Problem details: List all lines of the data that include the string "modulus".

Data extracted from a collection:

Monoclinic Sn3SSe2 from first principles

This crystal was modelled from Pb3SSe2 (C2/c) by replacing Pb by Sn.

Structure relaxed by PBEsol in our DFT code. Relaxed separately: the machine-learned potential PET-OMAD-S and r2SCAN (our DFT code).

Computing times, on virtual CPUs of a shared AMD EPYC server
Method | k-points | One run
PBEsol (our DFT code) | 4×4×4 | 61 s on 1 CPU
r2SCAN (our DFT code) | 4×4×4 | 97 s on 1 CPU
HSE06 (VASP) | 2×2×2 | not given
PET-OMAD-S | n/a | under 1 s on 1 CPU
One run is the wall time to compute the 12-atom cell from scratch, at fixed geometry with those k-points, plus any analysis of its bands, orbitals and charges, which differs between methods. Semilocal runs correct the energies, forces and stresses of HSE06 (VASP) for a coarse k-mesh, and a single run's time leaves them out.

The formation energy's elemental references include the S8 molecule.

Formation energy (eV/atom): PBEsol gives −0.453, PET-OMAD-S gives −0.446, r2SCAN gives −0.406
Volume per atom (Å³): PBEsol gives 25.40, PET-OMAD-S gives 25.41, r2SCAN gives 26.30
Bulk modulus (GPa): PBEsol gives 57, PET-OMAD-S gives 53
Shear modulus (GPa): PBEsol gives 31, PET-OMAD-S gives 22
Debye temperature from elasticity (K): PBEsol gives 258, PET-OMAD-S gives 220
Highest TO phonon at Γ (cm⁻¹): PBEsol gives 174, PET-OMAD-S gives 166, r2SCAN gives 172

It has no band gap in PBEsol.

The polar vibrations of monochalcogenides of Ge, Sn or Pb are sensitive to the pseudopotential, the basis and, with a narrow gap or none, the k-mesh. Under one functional, two programs can differ on them by tens of cm⁻¹, and even on whether the cell is stable, so a difference between methods needn't come from the functional. At 0 K, PBEsol finds a vibration that is very soft or unstable.

data_Sn3SSe2
_symmetry_space_group_name_H-M 'C2/c'
_symmetry_Int_Tables_number 15
_cell_length_a 7.191
_cell_length_b 12.489
_cell_length_c 7.204
_cell_angle_alpha 90
_cell_angle_beta 109.56
_cell_angle_gamma 90
loop_
_atom_site_label
_atom_site_fract_x
_atom_site_fract_y
_atom_site_fract_z
S1 0 0.0866 0.25
Se1 0 0.7459 0.25
Se2 0 0.4175 0.25
Sn1 0.25 0.75 0
Sn2 0.2398 0.0802 0.0012

Sn has 2 S at 2.87 to 2.91 and 4 Se at 2.93 to 3.01 Å.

Response area:
Bulk modulus (GPa): PBEsol gives 57, PET-OMAD-S gives 53
Shear modulus (GPa): PBEsol gives 31, PET-OMAD-S gives 22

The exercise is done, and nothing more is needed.